So maybe you don't have to be the CEO. Maybe it's better to let someone else deal with the numbers and the investors, and work like Nir Zuk of Palo Alto Networks - to be the one who deals with the technological aspect and development.
"It's a headache to be the psychologist of the investors and the employees, some days it sucks," he admits honestly. "Being CEO of a public company is not the most fun thing in the world. Before the Volkswagen announcement it was very difficult for me to deal with the investors, very frustrating to be on the brink of something so big and not be able to tell. Many times I just want to hug the investors who complain, but I can't tell them anything other than that I'm doing my best."
In the meantime, two of the three co-founders have left, leaving only Oren Buskila, the Chief R&D Officer. How does this affect the company and hiring?
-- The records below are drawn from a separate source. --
O 1.086 -8.174 -0.484
O -3.755 -5.123 -0.467
O 1.082 -5.129 -0.455
O 1.082 -10.922 -0.442
O -3.515 -7.998 -0.418
O 1.264 -2.306 -0.357
O 6.058 -7.985 -0.291
O 5.799 -5.139 -0.285

O in place of one Sn atom (Hf16O65Sn15, charge -2, atomic moments summing to 1.8 μB), loosely relaxed in r2SCAN:
96
Lattice="9.6582 -5.7394 0.1359 -9.6582 -5.7394 -0.1359 -0.0562 -5.7394 -10.4689" pbc="T T T"
O -6.093 -9.291 -10.249
O -1.391 -14.963 -10.076
O -5.968 -12.103 -10.102
O 3.759 -11.948 -10.059
O -1.375 -9.187 -10.126
O -1.146 -6.361 -10.064
O -1.1 -12.09 -9.989
O 3.465 -9.19 -10.024
Hf -0.011 -16.18 -9.175
Sn -2.476 -13.393 -9.192
Hf -4.935 -10.406 -9.232
Hf -0.129 -10.392 -9.232
Sn -2.479 -7.604 -9.189
Hf 4.748 -10.531 -9.129
Sn 2.369 -7.653 -9.13
O 1.904 -12.989 -8.852
O -3.757 -12.093 -8.33
O 1.173 -12.129 -8.262
O 1.281 -9.296 -8.256
O -3.49 -9.239 -8.328
O 1.035 -6.398 -8.277
O 5.891 -12.072 -8.181
O 6.101 -9.215 -8.158
O 1.162 -15.082 -8.111
O -1.349 -13.705 -7.458
O -5.969 -10.899 -7.505
O -1.316 -8.001 -7.494
O -1.059 -10.883 -7.447
O 3.686 -10.857 -7.354
O 3.456 -7.988 -7.401
O -1.159 -5.139 -7.448
O -6.032 -8.109 -7.343
Sn -7.267 -9.545 -6.676
Sn -2.424 -9.563 -6.593
Hf -4.9 -6.75 -6.633
Hf -0.034 -6.685 -6.553
Sn 2.374 -9.569 -6.51
Sn 7.187 -9.583 -6.453
Hf 4.801 -6.721 -6.518
Hf -0.126 -12.515 -6.403
O -3.751 -10.851 -5.738
O 1.043 -10.887 -5.676
O -3.505 -7.975 -5.701
O 1.271 -13.707 -5.588
O 1.28 -7.985 -5.634
O 6.12 -7.972 -5.558
O 1.064 -5.116 -5.631
O 5.9 -10.845 -5.543
O -1.324 -9.249 -4.86
O -5.958 -6.373 -4.867
O -1.339 -3.469 -4.864
O -1.161 -12.104 -4.79
O -6.218 -9.293 -4.849
O 3.488 -9.238 -4.805
O -1.12 -6.355 -4.82
O 3.726 -6.377 -4.771
Hf -4.841 -10.519 -3.993
Sn -7.254 -7.677 -4.01
Sn -2.449 -7.645 -3.974
Hf 0.01 -10.467 -3.906
Hf 4.778 -10.515 -3.864
Sn 2.397 -7.648 -3.903
Hf -0.029 -4.749 -3.917
Sn 7.165 -7.668 -3.803
O 1.35 -9.272 -3.062
O -3.525 -9.237 -3.09
O -3.768 -6.364 -3.096
O 1.057 -12.119 -3.049
O 1.068 -6.357 -3.045
O 5.897 -6.351 -2.964
O 1.275 -3.492 -2.966
O 6.096 -9.243 -2.941
O -6.171 -7.965 -2.272
O -1.345 -7.967 -2.261
O -5.95 -5.114 -2.271
O -1.081 -10.834 -2.208
O 3.494 -7.963 -2.199
O -1.135 -5.086 -2.217
O 3.715 -5.101 -2.153
O -1.351 -2.228 -2.241
Sn -2.415 -9.542 -1.353
Hf -4.845 -6.687 -1.353
Sn -2.462 -3.813 -1.364
Hf 0.014 -6.749 -1.293
Sn 2.416 -3.832 -1.259
Hf -0.01 -0.978 -1.299
Sn 2.417 -9.512 -1.216
Hf 4.765 -6.727 -1.176
O 1.131 -8.105 -0.571
O -3.501 -7.951 -0.469
O -3.71 -5.129 -0.468
O 1.106 -10.9 -0.422
O 1.074 -5.106 -0.396
O 5.967 -5.093 -0.363
O 1.287 -2.265 -0.368
O 6.159 -7.971 -0.314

"We are still recruiting employees, but doing so responsibly. Although we sit in Rosh HaAyin and we did not go crazy with salaries because we became a public company, it was not difficult for us to recruit employees, because for them there is value in working here. In many high-tech companies there is no soul, and they buy your soul with perks. I know this, because after my release from Unit 81 I worked in startups, and at first it was very difficult - and this is despite the fact that in my first job I landed at Anobit, the first startup that Apple acquired in Israel. From developing something that you are emotionally and morally connected to in the army, I moved to a company that in the end is making a chip that will allow people to save more photos on their phones. Every morning in the office I asked myself 'why are you doing this'. That's why I wasn't a good engineer at Anobit, I didn't bring what I could. I knew I could do more."